From July 2019 when VAT was reintroduced to January 31, 2020, a total VAT paid by the market stood at N554.70 million.

When VAT was increased from five to 7.5 per cent effective February 1, 2020, to July 9, 2021, total VAT collected stood at N2.36 billion.

In total, the VAT charge on capital market transactions from the July 25, 2019 till date stands at a total of N2.92 billion.

As at 2014, the all-share index (ASI), which measures the performance of listed equities, stood at 41,329.14 points. Unfortunately, as at the close of trading on Wednesday, July 14, 2021, the index closed at 37,872.55 points. This represents 3,456.59 points or 9.13 per cent loss.

Chief Research Officer of Investdata Consulting Limited, Ambrose Omordion said the reduction of some taxes on capital market activities and the abolition of others would enhance investment in Nigeria.

This is because lower tax rates, for instance, would lead to more savings, higher employment and an increase in Gross Domestic Product (GDP), resulting in the expansion of the national tax base.
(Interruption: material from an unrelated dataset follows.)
Relaxed structures: LiAg2CuSe2

In LiAg2CuSe2, every Ag atom was replaced by Na, K or Au. Each began in the structure of LiAg2CuSe2, and the atoms and the lattice relaxed within its symmetry.

LiAu2CuSe2 (P-6m2), held on the lattice of LiAg2CuSe2, relaxed in PBEsol (Quantum ESPRESSO):
{"group": "P-6m2", "cell": {"a": 4.422, "c": 5.777}, "sites": [["Au", "2i", "2/3", "1/3", 0.2495], ["Cu", "1c", "1/3", "2/3", 0], ["Li", "1b", 0, 0, 0.5], ["Se", "1a", 0, 0, 0], ["Se", "1d", "1/3", "2/3", 0.5]]}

He argued that the amendment limiting minimum tax computation to 0.5 per cent of turnover, and companies with turnover below N25 million to be exempted from minimum tax payment of 20 per cent, now applies to small businesses with a turnover of between N25 million and N100 million may not benefit listed companies. This is because many currently report revenues far above the N100 million levels.

According to him, the increase in VAT has reduced consumers’ disposable income, which currently affects their ability to invest in the capital market, further reducing its activities.
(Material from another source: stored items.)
Relaxed structures from a DFT study of these cases:
- rutile TiO2 with 2 Al for Ti and 1 Mo for Ti in 8 formula units; lowest arrangement found, stress-free
- anatase TiO2 with 2 Al for Ti and 1 Mo for Ti in 8 formula units; lowest arrangement found, stress-free
- α-PbO2-type TiO2 with 2 Al for Ti and 1 Mo for Ti in 8 formula units; lowest arrangement found, stress-free

They can include metastable forms, forms that only their symmetry keeps from distorting, and reference structures, such as a clean host or a free molecule. Many lattices were held, and may come from another functional. Learned potentials proposed many of the starting structures, and made any amorphous part.

A crystal, started in the rutile structure (Al2MoTi5O16), loosely relaxed in PBEsol with the lattice free:
{"group": "Cm", "cell": {"a": 13.381, "b": 6.394, "c": 6.525, "beta": 118.94}, "sites": [["Al", "2a", 0.2551, 0, 0.2575], ["Al", "2a", 0.3793, 0.5, 0.3604], ["Mo", "2a", 0.4977, 0.5, 0.967], ["O", "2a", 0.1242, 0.5, 0.8252], ["O", "2a", 0.1281, 0, 0.9418], ["O", "2a", 0.1307, 0.5, 0.4396], ["O", "2a", 0.1312, 0, 0.3202], ["O", "2a", 0.3757, 0, 0.1796], ["O", "2a", 0.3759, 0, 0.5747], ["O", "2a", 0.3823, 0.5, 0.6725], ["O", "2a", 0.3853, 0.5, 0.0739], ["O", "4b", 0.0013, 0.1941, 0.4964], ["O", "4b", 0.0041, 0.2995, 0.0038], ["O", "4b", 0.2531, 0.1971, 0.7559], ["O", "4b", 0.257, 0.3024, 0.2524], ["Ti", "2a", 0.1221, 0, 0.5895], ["Ti", "2a", 0.1428, 0.5, 0.1578], ["Ti", "2a", 0.2397, 0.5, 0.7596], ["Ti", "2a", 0.3735, 0, 0.8801], ["Ti", "2a", 0.4912, 0, 0.4944]]}

A crystal, started in the rutile structure (Al2MoTi5O16), loosely relaxed in PBEsol with the lattice free:
{"group": "Cm", "cell": {"a": 13.392, "b": 6.387, "c": 6.528, "beta": 118.94}, "sites": [["Al", "2a", 0.1224, 0.5, 0.1151], ["Al", "2a", 0.4976, 0.5, 0.9899], ["Mo", "2a", 0.2518, 0, 0.2788], ["O", "2a", 0.1224, 0, 0.9289], ["O", "2a", 0.1227, 0.5, 0.8188], ["O", "2a", 0.1235, 0, 0.3084], ["O", "2a", 0.126, 0.5, 0.4229], ["O", "2a", 0.366, 0, 0.1758], ["O", "2a", 0.3708, 0, 0.5711], ["O", "2a", 0.376, 0.5, 0.0665], ["O", "2a", 0.3767, 0.5, 0.6742], ["O", "4b", 0.0003, 0.3012, 0.0015], ["O", "4b", 0.245, 0.3012, 0.244], ["O", "4b", 0.2487, 0.1954, 0.7471], ["O", "4b", 0.4979, 0.3033, 0.4923], ["Ti", "2a", 0.0168, 0.5, 0.513], ["Ti", "2a", 0.1303, 0, 0.658], ["Ti", "2a", 0.2599, 0.5, 0.7446], ["Ti", "2a", 0.3797, 0.5, 0.3619], ["Ti", "2a", 0.3853, 0, 0.9054]]}

A crystal, started in the rutile structure (2 Al, 1 Mo, 16 O and 5 Ti atoms), loosely relaxed in PBEsol with the lattice free:
24
Lattice="4.5468 4.5462 0.004 4.5875 -4.587 0.0001 -4.5698 0.0178 -5.848" pbc="T T T"
Ti 0.074 0.087 -5.751
Ti 2.157 -2.423 -4.462
O 0.907 -0.893 -4.394
O -0.897 0.912 -4.391
Ti 2.412 2.404 -4.389
O 3.7 0.882 -4.333
O 0.88 3.7 -4.331
O 1.418 -3.167 -2.894
O 3.195 -1.39 -2.879
Mo 4.504 -0.093 -2.875
Ti 0.102 0.101 -2.875
O 1.405 1.405 -2.91
O 3.168 3.169 -2.905
O 3.68 -3.672 -1.456
O 0.912 -0.904 -1.455
O 5.5 -0.915 -1.535
O 3.673 0.912 -1.536
Al 2.292 2.287 -1.492
Al 2.276 -2.307 -1.438
O 3.193 -1.391 -0.051
O 1.389 1.39 -0.066
Ti 4.455 4.462 -0.085
O 5.955 1.37 -0.02
O 3.148 3.149 -0.021

A crystal, started in the rutile structure (Al2MoTi5O16), loosely relaxed in PBEsol with the lattice free:
{"group": "Imm2", "cell": {"a": 6.362, "b": 11.708, "c": 6.534}, "sites": [["Al", "4d", 0, 0.1243, 0.9915], ["Mo", "2b", 0, 0.5, 0.5223], ["O", "4c", 0.1939, 0.5, 0.9968], ["O", "4c", 0.1971, 0, 0.9961], ["O", "4d", 0, 0.1238, 0.296], ["O", "4d", 0, 0.1252, 0.6922], ["O", "4d", 0, 0.3786, 0.3045], ["O", "4d", 0, 0.3787, 0.6933], ["O", "8e", 0.1952, 0.2463, 0.9961], ["Ti", "2a", 0, 0, 0.5021], ["Ti", "4d", 0, 0.2388, 0.4863], ["Ti", "4d", 0, 0.3709, 0.0182]]}

A crystal, started in the rutile structure (Al2MoTi5O16), loosely relaxed in PBEsol with the lattice free:
{"group": "Cm", "cell": {"a": 13.413, "b": 6.374, "c": 6.537, "beta": 119.08}, "sites": [["Al", "2a", 0.2538, 0, 0.2602], ["Al", "2a", 0.3737, 0, 0.8822], ["Mo", "2a", 0.4981, 0.5, 0.9656], ["O", "2a", 0.122, 0.5, 0.8257], ["O", "2a", 0.1245, 0.5, 0.4318], ["O", "2a", 0.1266, 0, 0.9408], ["O", "2a", 0.1275, 0, 0.3172], ["O", "2a", 0.3731, 0, 0.1795], ["O", "2a", 0.3733, 0, 0.5772], ["O", "2a", 0.3778, 0.5, 0.6782], ["O", "2a", 0.3806, 0.5, 0.0714], ["O", "4b", 0.002, 0.1934, 0.5028], ["O", "4b", 0.2504, 0.3017, 0.2513], ["O", "4b", 0.2526, 0.1974, 0.7567], ["O", "4b", 0.4967, 0.2002, 0.9978], ["Ti", "2a", 0.1319, 0, 0.6012], ["Ti", "2a", 0.1333, 0.5, 0.1481], ["Ti", "2a", 0.2343, 0.5, 0.7491], ["Ti", "2a", 0.3794, 0.5, 0.3539], ["Ti", "2a", 0.4843, 0, 0.4904]]}

A crystal, started in the rutile structure (Al2MoTi5O16), relaxed in PBEsol with the lattice free:
{"group": "Imm2", "cell": {"a": 6.378, "b": 11.71, "c": 6.558}, "sites": [["Al", "4d", 0, 0.2572, 0.4928], ["Mo", "2a", 0, 0, 0.5422], ["O", "4c", 0.1932, 0, 0.0031], ["O", "4c", 0.2033, 0.5, 0.0014], ["O", "4d", 0, 0.1259, 0.3164], ["O", "4d", 0, 0.1275, 0.6922], ["O", "4d", 0, 0.3728, 0.6932], ["O", "4d", 0, 0.3746, 0.3002], ["O", "8e", 0.1993, 0.2483, 0.9999], ["Ti", "2b", 0, 0.5, 0.4659], ["Ti", "4d", 0, 0.1252, 0.0383], ["Ti", "4d", 0, 0.3663, 0.9715]]}

A crystal, started in the rutile structure (Al2MoTi5O16), relaxed in r2SCAN+rVV10 with the lattice free:
{"group": "Imm2", "cell": {"a": 6.361, "b": 11.738, "c": 6.534}, "sites": [["Al", "4d", 0, 0.2574, 0.4923], ["Mo", "2a", 0, 0, 0.5437], ["O", "4c", 0.1933, 0, 0.0034], ["O", "4c", 0.2038, 0.5, 0.9999], ["O", "4d", 0, 0.127, 0.3168], ["O", "4d", 0, 0.1273, 0.6929], ["O", "4d", 0, 0.3722, 0.6925], ["O", "4d", 0, 0.3745, 0.2997], ["O", "8e", 0.2001, 0.2482, 0.9998], ["Ti", "2b", 0, 0.5, 0.4668], ["Ti", "4d", 0, 0.1254, 0.0385], ["Ti", "4d", 0, 0.366, 0.9723]]}

A crystal, started in the rutile structure (Al2MoTi5O16), relaxed in LDA with the lattice free:
{"group": "Imm2", "cell": {"a": 6.338, "b": 11.628, "c": 6.456}, "sites": [["Al", "4d", 0, 0.2569, 0.4939], ["Mo", "2a", 0, 0, 0.5422], ["O", "4c", 0.1934, 0, 0.9992], ["O", "4c", 0.2029, 0.5, 0.0041], ["O", "4d", 0, 0.1245, 0.3158], ["O", "4d", 0, 0.1294, 0.6931], ["O", "4d", 0, 0.3739, 0.2988], ["O", "4d", 0, 0.3744, 0.6932], ["O", "8e", 0.1999, 0.2482, 0.9996], ["Ti", "2b", 0, 0.5, 0.4691], ["Ti", "4d", 0, 0.1252, 0.0335], ["Ti", "4d", 0, 0.3667, 0.9765]]}

A crystal, started in the columbite structure (2 Al, 1 Mo, 16 O and 5 Ti atoms), loosely relaxed in PBEsol with the lattice free:
24
Lattice="-0.0071 0.0021 4.8466 4.4647 5.4253 -0.0042 -4.5485 5.4946 0.0089" pbc="T T T"
O -1.253 2.118 0.421
O 3.453 4.825 0.405
O -1.264 7.555 0.421
O -1.077 4.877 0.453
Ti -2.44 3.727 1.25
Al -0.005 6.278 1.235
Ti -0.154 0.991 1.316
Ti 2.242 3.787 1.323
O 1.107 7.544 2.038
O 1.233 2.125 2.121
O -3.56 4.873 2.094
O 0.974 4.871 2.096
O -1.27 3.435 2.847
O -1.109 6.179 2.825
O 3.41 6.095 2.875
O -1.298 8.877 2.912
Mo -2.222 7.282 3.714
Ti 2.029 7.321 3.657
Al -0.098 10.111 3.676
Ti -0.062 4.457 3.756
O 1.202 3.352 4.543
O 0.93 6.121 4.496
O -3.487 6.176 4.453
O 1.101 8.886 4.461

A crystal, started in the columbite structure (2 Al, 1 Mo, 16 O and 5 Ti atoms), loosely relaxed in PBEsol with the lattice free:
24
Lattice="0.0019 0.0079 4.8358 4.5405 5.5006 0.0106 -4.4867 5.4561 0.007" pbc="T T T"
O -1.249 2.142 0.336
O -1.017 4.848 0.393
O 3.504 4.879 0.383
O -1.158 7.558 0.425
Ti 0.17 0.914 1.17
Al -2.22 3.648 1.19
Ti 2.262 3.741 1.2
Al -0.061 6.271 1.238
O 1.229 2.127 2.019
O -3.45 4.84 2.009
O 1.048 4.898 2.028
O 1.264 7.615 2.087
O -1.255 3.374 2.768
O -0.973 6.143 2.827
O 3.47 6.183 2.84
O -1.158 8.889 2.822
Ti -0.097 4.486 3.634
Mo 2.236 7.248 3.624
Ti 0.108 9.989 3.641
Ti -2.089 7.327 3.684
O 1.253 3.442 4.436
O -3.449 6.138 4.413
O 1.066 6.205 4.505
O 1.293 8.888 4.492

A crystal, started in the columbite structure (Al2MoTi5O16), relaxed in PBEsol with the lattice free:
{"group": "C2", "cell": {"a": 9.029, "b": 10.948, "c": 4.841, "beta": 90.13}, "sites": [["Al", "2a", 0, 0.572, 0], ["Al", "2b", 0, 0.9189, 0.5], ["Mo", "2a", 0, 0.0906, 0], ["O", "4c", 0.1114, 0.941, 0.1772], ["O", "4c", 0.1114, 0.0543, 0.6804], ["O", "4c", 0.1124, 0.5587, 0.6735], ["O", "4c", 0.1156, 0.4404, 0.1681], ["O", "4c", 0.132, 0.1885, 0.167], ["O", "4c", 0.1329, 0.6875, 0.1572], ["O", "4c", 0.1334, 0.8078, 0.6642], ["O", "4c", 0.1372, 0.3071, 0.6723], ["Ti", "2b", 0, 0.4095, 0.5], ["Ti", "4c", 0.2248, 0.6687, 0.4865], ["Ti", "4c", 0.2415, 0.8407, 0.9993]]}

A crystal, started in the columbite structure (Al2MoTi5O16), loosely relaxed in r2SCAN+rVV10 with the lattice free:
{"group": "C2", "cell": {"a": 9.014, "b": 10.936, "c": 4.838, "beta": 90.13}, "sites": [["Al", "2a", 0, 0.572, 0], ["Al", "2b", 0, 0.9189, 0.5], ["Mo", "2a", 0, 0.0915, 0], ["O", "4c", 0.1115, 0.9413, 0.1787], ["O", "4c", 0.1115, 0.0538, 0.6809], ["O", "4c", 0.1125, 0.5582, 0.6747], ["O", "4c", 0.1158, 0.441, 0.1678], ["O", "4c", 0.1319, 0.1887, 0.1682], ["O", "4c", 0.132, 0.6874, 0.1567], ["O", "4c", 0.1326, 0.808, 0.6633], ["O", "4c", 0.1369, 0.3063, 0.6731], ["Ti", "2b", 0, 0.4096, 0.5], ["Ti", "4c", 0.2243, 0.6684, 0.4856], ["Ti", "4c", 0.2409, 0.8412, 0.9988]]}

A crystal, started in the columbite structure (Al2MoTi5O16), loosely relaxed in LDA with the lattice free:
{"group": "C2", "cell": {"a": 8.953, "b": 10.838, "c": 4.807, "beta": 90.16}, "sites": [["Al", "2a", 0, 0.5719, 0], ["Al", "2b", 0, 0.919, 0.5], ["Mo", "2a", 0, 0.0905, 0], ["O", "4c", 0.1112, 0.9416, 0.1768], ["O", "4c", 0.112, 0.0547, 0.679], ["O", "4c", 0.1125, 0.5582, 0.6735], ["O", "4c", 0.1157, 0.4405, 0.1683], ["O", "4c", 0.1326, 0.6878, 0.156], ["O", "4c", 0.133, 0.8079, 0.6635], ["O", "4c", 0.133, 0.1891, 0.1683], ["O", "4c", 0.1373, 0.3065, 0.6727], ["Ti", "2b", 0, 0.4098, 0.5], ["Ti", "4c", 0.2256, 0.6685, 0.4861], ["Ti", "4c", 0.2413, 0.8399, 0.9985]]}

He pointed out that arriving at an investment-friendly tax regime in Nigeria will spur activities in the local bourse, and ultimately bring back Initial Public Offerings (IPOs) while inappropriately designed tax framework tends to impede the development of the nation’s capital market

Consequently, he said taxes like VAT and stamp duty should be removed from all capital market transactions to encourage and attract more investors into the market.
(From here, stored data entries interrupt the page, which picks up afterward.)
O 6.322 7.996 24.743
O 1.939 10.5 24.743
O -2.443 13.004 24.743
O 1.939 15.508 24.743
O 5.561 0.484 25.271
O 1.179 2.988 25.271
O 5.561 5.492 25.271
O 1.179 7.996 25.271
O 5.561 10.5 25.271
O 1.179 13.004 25.271
O -3.204 15.508 25.271
Co 3.801 0.393 5.845
Co 8.183 0.393 5.844
Si 0.225 2.577 5.78
Si 4.608 2.576 5.779
Co -0.582 4.785 5.816
Co 3.802 4.786 5.812
Si 0.225 6.976 5.773
Si 4.608 6.979 5.769
Co -0.582 9.186 5.836
Co 3.802 9.188 5.834
Si 0.228 11.368 5.815
Si 4.611 11.371 5.814
Si 0.23 15.73 5.821
Si 4.613 15.731 5.818
Co -0.581 13.557 5.872
Co 3.802 13.559 5.871
Si 1.613 0.456 6.413
Si 5.995 0.456 6.414
Si 1.614 4.848 6.383
Si 5.996 4.85 6.383
Si 1.614 9.246 6.404
Si 5.997 9.249 6.404
Si -2.769 13.62 6.438
Si 1.614 13.618 6.438
Co 2.455 2.613 6.61
Co 6.837 2.613 6.615
Co 2.455 7.01 6.6
Co 6.837 7.01 6.605
Co -1.926 11.4 6.657
Co 2.457 11.397 6.652
Co -1.923 15.761 6.662
Co 2.459 15.761 6.658
Si 3.819 1.302 7.925
Si 8.202 1.302 7.923
Co 0.317 3.53 7.894
Co 4.705 3.53 7.892
Si -0.565 5.683 7.901
Si 3.821 5.688 7.892
Co 0.314 7.915 7.895
Co 4.701 7.918 7.892
Si -0.565 10.072 7.933
Si 3.824 10.077 7.93
Co 0.322 12.302 7.947
Co 4.704 12.302 7.947
Co -4.059 16.677 7.938
Co 0.32 16.678 7.941
Si -0.559 14.452 7.968
Si 3.828 14.451 7.967
Si 2.452 3.509 8.703
Si 6.833 3.507 8.716
Si -1.933 7.896 8.712
Si 2.451 7.89 8.706
Co 1.568 1.36 8.785
Co 5.955 1.36 8.789
Co 1.568 5.74 8.763
Co 5.957 5.746 8.757
Co 1.566 10.129 8.795
Co 5.947 10.136 8.802
Si -1.927 12.286 8.771
Si 2.463 12.272 8.773
Co -2.802 14.515 8.842
Co 1.575 14.505 8.828
Si -1.926 16.657 8.764
Si 2.456 16.652 8.757
Co 3.764 4.832 10.024
Co 3.764 0.451 10.081
Co 8.153 0.451 10.081
Si 0.255 2.688 10.128
Si 4.651 2.685 10.122
Co -0.629 4.818 10.056
Si 0.248 7.042 10.106
Si 4.637 7.049 10.103
Co -0.632 9.194 10.072
Co 3.761 9.2 10.059
Co -0.615 13.604 10.133
Co 3.788 13.595 10.126
Si 0.254 11.429 10.16
Si 4.644 11.447 10.192
Si 0.268 15.831 10.173
Si 4.65 15.834 10.165
Si 1.635 0.532 10.943
Si 6.022 0.505 10.935
Co 2.515 2.661 10.917
Si 1.631 4.879 10.918
Si 6.008 4.898 10.912
Co 2.505 6.985 10.931
Si 1.631 9.231 10.907
Si 6.007 9.258 10.928
Co 6.883 2.665 10.986
Co 6.878 7.011 10.957
Co -1.878 11.416 10.984
Co 2.504 11.38 11.019
Si 1.652 13.621 10.955
Si -2.732 13.66 11.024
Co 2.516 15.796 11.01
Co -1.877 15.784 11.062
Co 0.279 3.597 12.236
Co 4.673 3.615 12.206
Co 0.295 7.913 12.197
Co 4.638 7.934 12.194
Co 0.32 12.307 12.263
Co 4.753 12.357 12.335
Co -4.087 16.751 12.253
Co 0.331 16.752 12.262
Si 8.202 1.305 12.403
Si 3.929 14.547 12.436
Si 3.839 1.401 12.484
Si -0.559 5.749 12.484
Si 3.82 5.729 12.477
Si -0.553 10.051 12.478
Si 3.828 10.068 12.467
Si -0.529 14.555 12.478
Si 2.469 3.584 13.023
Si 2.445 7.926 13.049
Si -1.926 7.985 13.048
Co 6.005 10.078 13.033
Co 1.621 1.474 13.052
Co 6.004 1.458 13.076
Co 1.664 5.791 13.143
Co 5.975 5.875 13.117
Co 1.632 10.083 13.079
Si -1.857 12.155 13.148
Co 1.685 14.51 13.053
Si -1.868 16.905 13.076
Si 6.778 3.74 13.163
Si 2.38 12.184 13.232
Si 2.427 16.753 13.23
Co -2.773 14.833 13.495
Co 8.088 2.437 14.295
Co 3.594 13.509 14.396
Co -0.651 13.604 14.441
Co -2.798 12.784 14.979
Co 1.546 15.327 15.022
Si 5.898 1.865 15.126
Si 1.653 5.057 15.148
Si 5.795 6.583 15.132
Si 1.534 9.862 15.164
Si -3.042 16.212 15.214
O 4.561 7.389 15.791
O 4.354 12.486 15.814
O -0.03 14.829 15.825
O 4.471 17.104 15.756
O 2.868 14.432 15.919
O 7.287 1.65 16.016
O 4.732 2.472 16.022
O 2.844 4.35 15.987
O 0.284 4.865 15.998
O 0.226 10.17 16.018
O -1.387 12.319 16.047
O 2.665 9.204 16.084
O 7.009 6.612 16.196
O -1.879 16.609 16.28
Si 8.275 0.618 16.877
Si 3.763 8.31 16.892
Si 3.828 3.469 16.954
Si -0.6 5.812 17.016
Si -0.653 11.205 16.958
Si 3.746 13.51 16.972
Si -0.658 15.779 16.985
O 0.615 1.592 17.491
O 0.495 16.792 17.499
O 4.858 4.5 17.623
O 0.408 6.889 17.639
O 4.768 9.312 17.61
O 4.932 14.425 17.58
O -1.594 10.244 17.836
O 0.429 12.022 17.809
O 2.979 7.321 17.874
O 3.002 17.361 17.931
O 3.001 2.54 17.951
O 7.447 4.833 18.048
O 2.946 12.672 18.058
O -1.287 14.907 18.163
Si 1.684 1.932 18.693
Si 1.637 6.967 18.724
Si 5.968 9.562 18.688
Si 1.623 16.93 18.692
Si 6.03 4.502 18.776
Si -2.718 14.482 18.798
Si 1.656 12.057 18.853
O 1.859 5.504 19.335
O 6.366 8.132 19.321
O 1.859 15.489 19.343
O 2.014 0.536 19.403
O 6.168 3.024 19.359
O 1.983 10.57 19.355
O -2.55 13.015 19.389
O 5.573 0.527 19.735
O 1.109 3.037 19.699
O 5.642 5.645 19.809
O 1.281 8.095 19.787
O 5.47 10.566 19.828
O -3.192 15.601 19.832
O 1.255 13.033 20.044
Si 5.817 1.935 20.527
Si 1.43 4.432 20.497
Si 5.914 7.088 20.511
Si 1.507 9.527 20.529
Si -2.98 11.975 20.574
Si 1.47 14.528 20.619
Si -2.895 17.026 20.562
O 0.106 10.013 21.145
O 0.091 0.004 21.155
O 4.445 2.375 21.218
O 0.075 4.943 21.184
O 4.519 7.555 21.155
O 4.414 12.509 21.211
O 0.075 15.03 21.217
O 7.062 1.847 21.522
O 2.681 4.277 21.484
O -1.632 6.934 21.534
O 2.692 9.405 21.59
O -1.734 11.845 21.57
O 2.709 14.51 21.63
O -1.719 16.9 21.629
Si 8.17 0.945 22.31
Si 3.79 3.406 22.311
Si -0.582 5.951 22.304
Si 3.8 8.463 22.321
Si -0.593 10.941 22.309
Si 3.779 13.506 22.344
Si -0.599 15.981 22.364
O 0.566 1.889 22.896
O 4.95 4.358 22.884
O 0.59 6.874 22.887
O 4.946 9.415 22.914
O 0.56 11.888 22.907
O 4.978 14.42 22.889
O 0.566 16.935 22.909
O 7.434 0.021 23.386
O 3.053 2.529 23.419
O 7.414 5.052 23.378
O 3.06 7.516 23.377
O -1.319 10.005 23.384
O 3.04 12.583 23.415
O -1.308 15.044 23.442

“After the 30 per cent company income tax, the shareholders are also levied 10 per cent withholding tax on their dividends, which is tantamount to double taxation.

“A situation where the government collects from the company and also taxes the investors on the little that is coming from the company is discouraging; it is a disincentive to investment.

“To attract more investment into the market and encourage listed firms’ growth, the government must remove these multiple taxations impeding the growth of the market and enable the market to play its pivotal role of capital formation and economic development in Nigeria,” he said.

Findings revealed that tax structure in other jurisdictions showed various African exchanges have continued to ensure that listings do not create any additional tax burden and have instead offered several tax incentives aimed at encouraging listing.

For instance, in Ghana, the current Capital Gains Tax (CGT) exemption for listed securities will expire at the end of 2021. The exemption was first introduced in 1990 at the start of operation of the Ghana Stock Exchange (GSE).

It was renewed at various times until 2015 when it was abolished and subsequently reintroduced in 2016. The exemption, critical to attracting investment flows, has helped make the market competitive, especially in the West African region.

Announcing the decision to make the exemption permanent in his 2021 budget speech on March 12, the interim Finance Minister, Osei Kyei-Mensah-Bonsu, said the government is continuously making efforts to develop and deepen Ghana’s capital market.

Also, the Nairobi Stock Exchange (NSE) Kenya enjoys exemption from stamp duty upon creation of new and increase of authorised share capital and stamp duty exemption on the transfer of shares and other securities.

There is also exemption from CGT arising from trading in listed securities held for a period not exceeding 24 months, as well as exemption from income tax for Employee Share Ownership Plans (ESOPs) in Kenya.

The Kenyan government also provided tax incentives that are specific to other entity types and securities.